In a statement, Teodoro particularly expressed concern over the proposed mandatory contributions for military personnel, which includes those who have already completed at least 20 years of active service.
“The President (Ferdinand R. Marcos Jr.) envisions a carefully transitioned introduction of any pension reform plan so that those in active service will be impacted in the least possible way. The imposition of mandatory monthly contributions without a transition phase will definitely have an impact on our soldiers,” he said in a statement.
Teodoro also said looking after the welfare of military pensioners is part of his duties as DND chief.
“It has been my position that their pensions and entitlements, including 100 percent automatic indexation, shall remain unchanged. Ensuring the non-diminution of their retirement benefits is the least we can do in recognition of their sacrifices to the country,” he said.
Teodoro noted that the Armed Forces of the Philippines (AFP) has a very “substantial distinction” among uniformed personnel due to its mandate of securing the country’s sovereignty and territory.
“The AFP performs a sui generis (of its own kind) mandate emanating from the 1987 Constitution: to secure the sovereignty of the Philippines and the integrity of our national territory. Despite wearing uniforms and ranks similar to that of other uniformed personnel, there is no uniformity in terms of the nature of their duties and responsibilities. The risks they face and the multifarious roles they play in nation-building and in times of crisis are well known,” he said.

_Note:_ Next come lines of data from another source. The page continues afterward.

trigonal Hf₂VC₃ (101̄0) surface (P3̄m1), 5.5 Å thick / PBEsol / workfunction: 3.46 eV
NbMo2SSe5, neutral S-on-Se antisite (site 2 of 5) in a sheet, 27-atom cell / rMS-RPBEl / workfunction: 5.36 eV
TiAg, (101)-oriented film, ca. 14 Å thick, outermost silver exchanged for cadmium / HSEsol / workfunction: 4.15 eV
TiMoSi (Pnma), (001) surface, 4.0 Å film / PBEsol / workfunction: 4.63 eV
hexagonal SnAs (101̄0) surface (P6₃/mmc), 3.4 Å thick / HSE06 (remark: doubtful) / workfunction: 4.66 eV
CaSn4Se6, (100) film, about 9 Å thick (on the ordered crystal's own axes) / HSE06 / workfunction: 4.92 eV
orthorhombic Rh₅Sn (010) surface (Cmmm), 11.6 Å thick / r2SCAN / workfunction: 4.87 eV
rocksalt InSe (001) surface, 8.7 Å thick / LDA / workfunction: 4.65 eV; vs expt.: InSe (R3m): work function = 4.5 eV ((001) face, XPS secondary-electron cutoff)
orthorhombic Mn₂Fe₂Co (010) surface (Fmmm), 7.9 Å thick / r2SCAN (remark: doubtful) / workfunction: 4.23 eV
tetragonal LaYAgAl (110) surface (P4mm), 7.6 Å thick / PBEsol / workfunction: 3.24 eV
trigonal ZnIr₂Sn₂ (112̄0) surface (P3̄m1), 8.7 Å thick / r²SCAN+rVV10 / workfunction: 4.78 eV
rhombohedral Au₂Cu₃InSn₆ (112̄0) surface (R3̄), 7.5 Å thick / HSE12s / workfunction: 4.39 eV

Unlike other uniformed services, Teodoro said, military personnel do not receive additional financial support from local government units.
He also pointed out that AFP personnel are governed by strict rules of military law from the moment they start training until retirement.
“The AFP continues to obtain the highest approval, satisfaction, and trust ratings. Adding to their burdens will only serve to distract them from focusing on their crucial mission,” he said.
Among the salient points agreed upon during the Aug. 15 hearing of the House ad hoc committee for the substitute bill to reform the MUP system are the implementation of a 90 percent maximum retirement package based on the base pay of all MUP, raising by 5 percent the previous package for AFP personnel, making Philippine National Police personnel who served less than 20 years eligible for a separation lump sum and fixing the retirement age of all MUP to 57, instead of the present 56.
Under the current system, retirement pensions and benefits of MUP are fully funded by the national government through annual appropriations despite having no contribution from the retirees.
An MUP is also automatically promoted one rank higher upon retirement and the monthly pension is automatically indexed to the salary of personnel in active service.
Other important provisions of the substitute bill are a guaranteed 3 percent salary increase annually for all MUP, two separate pension management systems – one for the AFP and one for civilian uniformed personnel; 50 percent indexation for MUP; and the creation of a window in the pension fund system for disadvantaged pensioners.
Another provision agreed upon by lawmakers is the “phased-in contribution” of 5 percent for the first three years, 7 percent for the next three years, and 9 percent thereafter for active personnel.
New entrants will contribute 9 percent of their base and longevity pay for their pension.
There will also be a larger government counterpart contribution to complete the 21 percent contribution.
This means that the government will contribute 16 percent for the pension of those in active service during the first three years, 14 percent during the fourth to sixth year, and 12 percent for the seventh year and onwards.
Meanwhile, government contribution for new entrants will be at 12 percent.